## About this exercise
According to the article on WiFi-based indoor localization, into which two categories are previous mechanisms generally divided?

## Reading passage
+--

We implement a demo system to evaluate the performance of our method. Our results show a substantial improvement in accuracy.

The rest of this article is organized as follows. In section “Related work,” we present the basic techniques of estimation of position using a WiFi device. We introduce our system design and present the detailed algorithm in section “System design.” In section “Simulation,” we describe the system implementation and report evaluation results. Finally, section “Conclusion and future work” concludes the article with future directions.

Related work

Previous WiFi-based indoor localization mechanisms (Figure 1) are generally divided into two categories: fingerprinting based and model based.

Figure 1.

Taxonomy of indoor localization systems.

The fingerprinting-based approach contains two stages, offline stage and online stage. In the offline stage, the RSS collector needs to take a mobile device and walk through the building to mark locations and collect RSS values. Then, store RSS values and corresponding coordinates into fingerprint database. In the online stage, the mobile device collects the real-time RSS values and matches them to the RSS values stored in the fingerprint database and then determines the location of the user. Most of these methods utilize RF signals. Radio detection and ranging (RADAR)¹⁵ is an early system using this technique. Horus¹⁶ improves upon RADAR by employing a stochastic description of the RSS-location relationships and using a maximum likelihood–based method to estimate locations. However, this technique faces a great deficiency that it is pretty costly to collect and label the training data in a large scale building.

The model-based method applies a geometrical way to work out locations, and the information used in the location calculation contains RF propagation distances and all AP locations. These approaches assume the signal strength is consistent with a specific model (such as log-distance path loss model). Due to the effects of multi-path and shadow fading, the WiFi strength is quite noisy and highly depends upon environment. Although some previous works have been introduced, for instance, Wang et al.¹⁷ present a curve right–based indoor localization approach to construct a fitted RSS-distance function for each transmitter, PinPoint,¹⁸ Cricket,⁵ and VOR,¹⁹ there is always a large error for this kind of method.

+--

## Data listing
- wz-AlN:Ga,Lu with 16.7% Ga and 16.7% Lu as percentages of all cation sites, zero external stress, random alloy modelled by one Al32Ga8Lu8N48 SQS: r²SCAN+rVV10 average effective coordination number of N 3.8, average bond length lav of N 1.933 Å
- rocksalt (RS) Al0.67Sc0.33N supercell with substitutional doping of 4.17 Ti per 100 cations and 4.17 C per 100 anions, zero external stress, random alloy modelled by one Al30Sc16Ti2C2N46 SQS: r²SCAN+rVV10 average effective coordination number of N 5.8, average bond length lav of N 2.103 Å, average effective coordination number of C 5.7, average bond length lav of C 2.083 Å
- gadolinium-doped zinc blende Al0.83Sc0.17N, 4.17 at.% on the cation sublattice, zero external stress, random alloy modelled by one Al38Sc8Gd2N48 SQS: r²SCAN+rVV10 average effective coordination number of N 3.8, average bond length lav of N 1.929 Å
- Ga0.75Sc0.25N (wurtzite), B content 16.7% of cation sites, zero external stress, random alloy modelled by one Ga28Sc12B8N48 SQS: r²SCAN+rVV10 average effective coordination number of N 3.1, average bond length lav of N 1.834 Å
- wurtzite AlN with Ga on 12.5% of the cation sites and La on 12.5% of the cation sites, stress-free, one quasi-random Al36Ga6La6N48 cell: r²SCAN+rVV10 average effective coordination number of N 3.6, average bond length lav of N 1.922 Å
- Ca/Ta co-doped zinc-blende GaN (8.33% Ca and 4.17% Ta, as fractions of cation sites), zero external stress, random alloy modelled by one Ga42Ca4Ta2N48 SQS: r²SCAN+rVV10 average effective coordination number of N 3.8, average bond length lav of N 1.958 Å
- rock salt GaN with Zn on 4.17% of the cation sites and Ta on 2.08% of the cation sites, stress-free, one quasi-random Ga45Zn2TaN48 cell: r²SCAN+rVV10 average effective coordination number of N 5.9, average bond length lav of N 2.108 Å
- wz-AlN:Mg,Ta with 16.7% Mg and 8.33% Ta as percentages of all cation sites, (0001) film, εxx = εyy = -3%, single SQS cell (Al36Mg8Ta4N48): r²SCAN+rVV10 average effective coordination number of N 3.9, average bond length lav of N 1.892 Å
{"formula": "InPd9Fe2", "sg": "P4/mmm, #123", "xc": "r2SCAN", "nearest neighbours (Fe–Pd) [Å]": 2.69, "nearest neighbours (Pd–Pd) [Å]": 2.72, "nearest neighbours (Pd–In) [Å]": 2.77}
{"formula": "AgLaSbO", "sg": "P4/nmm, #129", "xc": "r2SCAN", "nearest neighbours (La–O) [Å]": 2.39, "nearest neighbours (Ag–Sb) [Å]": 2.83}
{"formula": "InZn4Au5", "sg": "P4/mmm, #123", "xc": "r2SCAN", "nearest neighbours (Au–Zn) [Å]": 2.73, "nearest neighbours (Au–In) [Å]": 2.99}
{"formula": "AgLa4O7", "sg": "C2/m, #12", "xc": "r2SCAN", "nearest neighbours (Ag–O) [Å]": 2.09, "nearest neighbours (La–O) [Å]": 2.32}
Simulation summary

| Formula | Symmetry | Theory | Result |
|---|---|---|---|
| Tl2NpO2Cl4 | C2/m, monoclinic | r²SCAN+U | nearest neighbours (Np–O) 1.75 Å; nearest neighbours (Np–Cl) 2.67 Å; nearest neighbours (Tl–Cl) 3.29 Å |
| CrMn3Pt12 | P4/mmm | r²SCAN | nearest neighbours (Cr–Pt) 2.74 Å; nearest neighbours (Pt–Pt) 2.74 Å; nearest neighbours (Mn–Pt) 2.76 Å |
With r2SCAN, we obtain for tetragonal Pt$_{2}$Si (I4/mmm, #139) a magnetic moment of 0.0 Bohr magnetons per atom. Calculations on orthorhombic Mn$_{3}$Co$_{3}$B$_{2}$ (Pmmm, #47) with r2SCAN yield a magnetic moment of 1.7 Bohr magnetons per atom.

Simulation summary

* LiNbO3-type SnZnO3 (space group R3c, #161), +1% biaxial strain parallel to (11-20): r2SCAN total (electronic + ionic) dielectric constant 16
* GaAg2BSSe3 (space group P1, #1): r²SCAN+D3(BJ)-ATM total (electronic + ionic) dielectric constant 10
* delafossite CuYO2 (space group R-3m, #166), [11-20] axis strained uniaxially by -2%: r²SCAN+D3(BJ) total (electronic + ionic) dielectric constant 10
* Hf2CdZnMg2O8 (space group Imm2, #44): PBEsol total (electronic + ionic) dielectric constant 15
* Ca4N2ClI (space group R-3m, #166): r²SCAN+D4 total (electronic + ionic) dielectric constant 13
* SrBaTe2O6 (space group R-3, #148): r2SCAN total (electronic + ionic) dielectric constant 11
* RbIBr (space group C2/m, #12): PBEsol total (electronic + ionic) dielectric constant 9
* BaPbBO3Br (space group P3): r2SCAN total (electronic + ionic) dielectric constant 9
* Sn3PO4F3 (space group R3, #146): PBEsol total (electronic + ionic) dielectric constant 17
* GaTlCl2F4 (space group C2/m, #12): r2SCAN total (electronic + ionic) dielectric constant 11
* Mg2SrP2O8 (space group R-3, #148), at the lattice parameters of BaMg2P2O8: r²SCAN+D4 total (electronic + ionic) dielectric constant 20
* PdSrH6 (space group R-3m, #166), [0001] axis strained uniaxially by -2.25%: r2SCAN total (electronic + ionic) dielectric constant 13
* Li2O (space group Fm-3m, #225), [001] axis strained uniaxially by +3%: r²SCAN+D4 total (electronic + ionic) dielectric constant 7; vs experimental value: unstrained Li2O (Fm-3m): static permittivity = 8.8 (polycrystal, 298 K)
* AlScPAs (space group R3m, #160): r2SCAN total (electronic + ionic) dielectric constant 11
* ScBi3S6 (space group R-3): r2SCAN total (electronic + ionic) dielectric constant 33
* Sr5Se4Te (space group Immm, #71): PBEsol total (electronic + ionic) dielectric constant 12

+--

## Response
Fingerprinting based and model based.